Top House Democrats wrote letters to the chief executives of four major social media platforms on Wednesday, urging them to preserve and archive content related to Russia’s invasion of Ukraine that could be potential evidence of war crimes.
The lawmakers asked Meta, Twitter, YouTube and TikTok to preserve and archive posts related to the conflict “that may provide evidence of war crimes or human rights violations,” establish a mechanism with human rights-specific organizations to share that content and create a way for content depicting a possible war crime to be flagged by the platforms’ users.
“Often, images and videos of these despicable acts and their aftermath have been recorded and shared on social media platforms, including Facebook and Instagram,” the lawmakers wrote in one letter to Meta CEO Mark Zuckerberg.
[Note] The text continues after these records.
{"formula": "orthorhombic MgZr2O5", "sg": "Cmcm", "xc": "TPSS", "remark": "doubtful", "harmonic mean of the directional hole effective masses [m_e]": 1.196}
{"formula": "rhombohedral LiCoOSe", "sg": "R3m", "xc": "r2SCAN", "harmonic mean of the directional hole effective masses [m_e]": 3.468}
{"formula": "orthorhombic Pb2SbPO6", "sg": "Pmm2", "xc": "PBE", "harmonic mean of the directional hole effective masses [m_e]": 0.678}
{"formula": "defect chalcopyrite ZnGa2S4", "sg": "I-4", "case": "uniaxial [100] strain of +0.5%", "xc": "r2SCAN", "harmonic mean of the directional hole effective masses [m_e]": 0.492, "E_strain [meV per atom]": 0.059, "uniaxial stress σ (positive in tension) [GPa]": 0.251}
{"formula": "trigonal ScAl3O6", "sg": "P-3m1", "case": "at 4 GPa", "xc": "TPSS", "harmonic mean of the directional hole effective masses [m_e]": 0.809}
{"formula": "21R-SiC", "sg": "R3m", "case": "+0.8% biaxial strain in the (10-10) plane", "xc": "WC", "harmonic mean of the directional hole effective masses [m_e]": 0.675, "measured": "unstrained SiC (4H, P63mc): hole mass 1 m_e (density-of-states)"}
{"formula": "monoclinic W4SSe7", "sg": "Pm", "case": "ε_biax = +1% in the (001) plane", "xc": "GFN1-xTB (tight binding)", "harmonic mean of the directional hole effective masses [m_e]": 0.724, "E_strain [meV per atom]": 2.352, "direction-averaged in-plane stress σip (positive for tension) [GPa]": 1.991}
{"formula": "trigonal Al3AsSb2", "sg": "P3m1", "xc": "PBE", "harmonic mean of the directional hole effective masses [m_e]": 0.167, "Voigt–Reuss–Hill shear modulus [GPa]": 31.23, "E_VRH [GPa]": 78.44, "elastic stiffness constant C11 [GPa]": 99.37, "elastic stiffness constant C12 [GPa]": 32.00}
{"formula": "cubic K3Sb", "case": "at 2 GPa", "xc": "PBE", "remark": "doubtful", "harmonic mean of the directional hole effective masses [m_e]": 0.524}
{"formula": "hexagonal NaNbSe2", "sg": "P6_3/mmc", "case": "ε_biax = +2.4% in the (0001) plane", "xc": "LDA", "harmonic mean of the directional hole effective masses [m_e]": 0.702}
{"formula": "trigonal HfSnSe4", "sg": "P-3m1", "xc": "optB88-vdW", "harmonic mean of the directional hole effective masses [m_e]": 0.500}
{"formula": "tetragonal Mg5Zn2O7", "sg": "I4/mmm", "case": "uniaxial [001] strain of +2.4%", "xc": "PBE", "harmonic mean of the directional hole effective masses [m_e]": 0.844, "E_strain [meV per atom]": 3.002, "uniaxial stress σ (positive in tension) [GPa]": 4.076}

“If verified as authentic, this content could provide the U.S. government and international human rights investigators with a trove of evidence that would help to substantiate allegations of war crimes and other atrocities committed by Russian forces against the people of Ukraine.”
The top House Democrats underscored the importance of their request by noting that artificial intelligence-enabled and automated systems, and other means used by social media platforms to take down graphic posts, may be removing content from their platforms that could be used as possible evidence of human rights violations.
“We are concerned that social media platforms, including Facebook and Instagram, do not have adequate procedures in place to archive this content so that it can be made available to international organizations conducting investigations into allegations of war crimes and other atrocities,” they wrote to Zuckerberg.
“Without proper archival procedures and mechanisms in place, the removal of this content means ‘valuable evidence … can be effectively lost forever,’ further hindering the ability of investigators to collect, examine, and verify evidence of human rights violations and war crimes,” they added.
The letters were signed by House Oversight Committee Chair Carolyn B. Maloney (D-N.Y.), House Foreign Affairs Committee Chair Gregory Meeks (D-N.Y.) and Reps. Stephen Lynch (D-Mass.) and Bill Keating (D-Mass.)
The development comes after Attorney General Merrick Garland confirmed last month that the United States was assisting Ukraine in collecting and preserving evidence of possible war crimes.